5266
time-to-rethink-prostitution

As the trial of Stephen Griffiths, the “crossbow cannibal” accused of murdering three Bradford prostitutes unfolds, it is impossible not be appalled by the allegations. Like far too many similar incidents before it, this case shows all too clearly the failings of the UK’s sex industry.

While the act of prostitution is legal in the UK public solicitation is prohibited, making street prostitution and curb-crawling illegal. Third-party involvement in the act of prostitution is also prohibited, which makes it illegal to keep a brothel, ‘pimp’ prostitutes or control them through an agency. This current state of legality can make selling oneself in a safe manner rather tricky, especially for the vulnerable.

Setting aside the moral controversy surrounding the sex industry, it is essential that prostitution be completely lifted from the black market for the safety of those involved. In the USA, female street prostitutes are 18 times more likely to be murdered than other women of a similar age and race. As prostitution operates in a hazy legal field, sections of the market are tied up in further criminality, such as people trafficking and drug dealing. Those people who turn to prostitution face a stark choice: break the law by working in a brothel or through an agency, or ‘go it alone’ with next to no support or protection from the potential dangers of an unregulated profession. It is often those in severe financial straits or suffering with an addiction who find themselves exploited and abused, unable to seek help because of their position. A tough police stance on prostitution does little to help the welfare of sex workers, but much to put them at risk. A crackdown on activities like streetwalking simply encourages women to seek new locations from which to work, such as more obscure neighborhoods or those without CCTV.

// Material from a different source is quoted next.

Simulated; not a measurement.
{"formula": "W3CoB3", "space_group": "Cmcm", "property": "surface energy and work function", "of": {"face": "(1 3 0)", "termination": "2 B, with W2B at 0.24 Å beneath it as cut"}, "method": {"name": "r²SCAN on a slab", "program": "dft", "known_error": "In our r²SCAN tests, work functions were 0.2 eV too low on average and up to 0.7 (37 faces of 16 crystals), and five elements' mean surface energies within 21% of measurement; compounds' are untested."}, "notes": ["The slab has no spin, so any moment that Co would take up at the face is left out.", "The surface stress is rough: in our test on one face of a metal, it went from 0.8 to 1.9 N/m with the mesh and the thickness.", "The cut breaks 29.4 W–B (2.31 to 2.49 Å), 23.5 W–W (2.84 to 3.17 Å), 11.8 W–Co (2.64 to 2.68 Å) and 5.9 Co–B (2.05 Å) bonds per nm², for the two new faces together.", "The slab is bare and stoichiometric. A learned potential (PET-OMat) chose its cut and starting positions, from which r²SCAN relaxed it. A reconstruction may have been missed, and no other thickness was tried.", "The values leave out spin–orbit coupling."], "values": {"surface_energy_J_per_m2": 3.15, "work_function_eV": 4.88, "tensile_surface_stress_averaged_over_directions_N_per_m": 5.1, "outer_atoms_move_out_from_slab_middle_A": {"B": -0.04}}, "structure": {"cell": {"a": 3.167, "b": 8.412, "c": 10.727}, "sites": [["W", "4c", 0, 0.0014, 0.25], ["W", "8f", 0, 0.2886, 0.1063], ["Co", "4a", 0, 0, 0], ["B", "4c", 0, 0.7085, 0.25], ["B", "8f", 0, 0.4151, 0.6022]], "relaxed_in": "r²SCAN", "starting_structure": "a measured one from the Crystallography Open Database", "slab": {"atoms": 70, "thickness_A": 10.5, "surface_cell": {"a": 6.35, "b": 10.73, "gamma": 90.0}}}, "ground_state": {"method": "r²SCAN", "program": "dft", "energy_above_hull_meV_per_atom": 0, "magnetic_order": "none"}, "run_times": {"this_property": ["The learned potential PET-OMat, first guess at the structure, which DFT may not use (14 atoms): 8 s on 4 vCPUs (Intel Xeon).", "The learned potential PET-OMat, screening and relaxations of candidate slabs, 4 runs: from 29 s (at most 112 atoms, 1 face) to 3.2 min (at most 112 atoms, 13 faces) on 16 vCPUs (Intel Xeon), summing to 5.2 min.", "r²SCAN relaxation in a fixed cell (70 atoms, 24 k-points, cell with vacuum, 7 steps): 86 s on 16 vCPUs (AMD EPYC).", "r²SCAN single point (70 atoms, 54 k-points, cell with vacuum): 61 s on 16 vCPUs (AMD EPYC).", "r²SCAN single point (14 atoms, 1,674 k-points): 2.0 min on 4 vCPUs (AMD EPYC).", "r²SCAN relaxation in a fixed cell, 3 runs (cell with vacuum): from 19 s (14 atoms, 144 k-points, 5 steps) to 92 s (98 atoms, 20 k-points, 7 steps) on 16 vCPUs (AMD EPYC), summing to 2.4 min.", "r²SCAN single point, 6 runs: from 20 s (14 atoms, 2,268 k-points) to 1.7 min (98 atoms, 42 k-points, cell with vacuum) on 16 vCPUs (AMD EPYC), summing to 5.2 min.", "Together these used 4.2 vCPU-hours.", "These runs were for 4 cuts of its faces together."]}}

Instead of the current system, prostitution should be treated like many other professions; legal and regulated, as is the case in countries such as the Netherlands, Germany and New Zealand. Allowing prostitutes the safety and security of a fixed workplace and network of co-workers would put them at much less risk. Evidence shows that the commercialization of prostitution would lead to better rights for workers, better working conditions and more established routes through which to seek help. A legal, competitive brothel or agency would have the incentive to make sure their workers are clean and well looked after – or risk losing business.

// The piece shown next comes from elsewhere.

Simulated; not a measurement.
{"formula": "K2SiTe3O12", "space_group": "R-3m", "property": "orbital make-up of the electronic states", "method": {"name": "r²SCAN, with Löwdin's projections of the states", "program": "our DFT code", "known_error": "In our tests on 61 crystals, our DFT code and VASP agreed within 0.05 eV on a centre and 1 point on a share nine times in ten, but another choice of orbitals often changes a share by 10 to 60% of itself, and typically moves a centre by 0.1 eV, or by 0.3 for an early metal's d and 0.7 for a metal's p."}, "notes": ["Our DFT code projects the states on free atoms' orbitals, made orthogonal by Löwdin's method, and our own script averages over energy, so counts and shares are approximate.", "A shell's centre is the mean energy of the middle 80% of its filled states, over all its element's atoms, and its marks are the means around their 10% and 90% points. Its count includes its share of the bonds, so a formally empty shell has one too.", "What a shell has below the lowest energy that is counted, as in the 2s bands of N, O and F, is left out, so its count can be short.", "Energies are from the valence-band top, and states are counted down to −12 eV, or −17 for K 3p and Te 5s. A shell may have gaps between its marks, so its centre is a mean and needn't be a level. Weight in a distant band can pull a mark far out, and the centre too.", "The shares of the highest filled and the lowest empty state are means over any states that are degenerate with them. Those within 0.3 eV can differ, since a flatter band nearby can outweigh that state.", "The rest of the states lies in shells that aren't named, such as most elements' outer s, or in no orbital, as between the atoms. Most metals' empty p shells aren't projected on, so their neighbours' counts and shares take in part of that weight.", "These states are calculated without spin–orbit coupling, which would split Te 5p.", "The remaining notes are on the crystal's structure and ground state.", "The gap in r²SCAN is typically 20 to 30% too narrow, by our tests."], "values": {"filled_shells": {"K 3p": {"electrons_per_atom": 6.0, "centre_eV": -11.51, "lower_mark_eV": -11.6, "upper_mark_eV": -11.4}, "Si 3p": {"electrons_per_atom": 0.9, "centre_eV": -5.72, "lower_mark_eV": -9.8, "upper_mark_eV": -3.1}, "Te 5s": {"electrons_per_atom": 0.7, "centre_eV": -10.35, "lower_mark_eV": -11.5, "upper_mark_eV": -6.1}, "Te 5p": {"electrons_per_atom": 1.3, "centre_eV": -6.18, "lower_mark_eV": -8.8, "upper_mark_eV": -3.4}, "O 2p": {"electrons_per_atom": 5.1, "centre_eV": -2.81, "lower_mark_eV": -7.1, "upper_mark_eV": -0.7}}, "shares_within_0.3_eV_of_the_valence_band_top_percent": {"O 2p": 97, "Te 5p": 1, "the rest": 2}, "shares_within_0.3_eV_of_the_conduction_band_bottom_percent": {"O 2p": 36, "Te 5s": 36, "the rest": 28}, "shares_of_the_highest_filled_state_percent": {"O 2p": 98, "Te 5p": 1, "the rest": 1}, "shares_of_the_lowest_empty_state_percent": {"Te 5s": 36, "O 2p": 34, "the rest": 30}}, "structure": {"cell": {"a": 7.083, "c": 16.441}, "sites": [["K", "6c", 0, 0, 0.3642], ["Si", "3a", 0, 0, 0], ["Te", "9d", 0.5, 0, 0.5], ["O", "18h", 0.1221, 0.8779, 0.9418], ["O", "18h", 0.132, 0.868, 0.1996]], "relaxed_in": "r²SCAN", "starting_structure": "a guess, made by putting other elements into another crystal's structure, and relaxing or resizing it with learned potentials"}, "ground_state": {"method": "r²SCAN", "program": "our DFT code", "energy_above_hull_meV_per_atom": 0, "magnetic_order": "none"}, "notes_on_the_results": {"notes": ["The highest energy at which K 3p holds most of the states is −11.41 eV, with no empty range between that and the next filled states."]}, "run_times": {"this_property": ["Our DFT code, r²SCAN single point with density of states (18 atoms, 5×5×5 k-mesh, 10×10×10 k-mesh for the density of states): 33 s on 16 vCPUs (Intel Xeon)."]}}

You cannot just legislate against a ‘problem’ to make it go away, and the age-old profession of prostitution is absolutely no exception. This case should act as a catalyst for reform. David Cameron has indicated that he will reconsider the UK’s current legislation, although there seemed no discernable conviction behind his statement. The legalization of prostitution in all its variants is needed to make Britain a freer and more importantly, a safer society.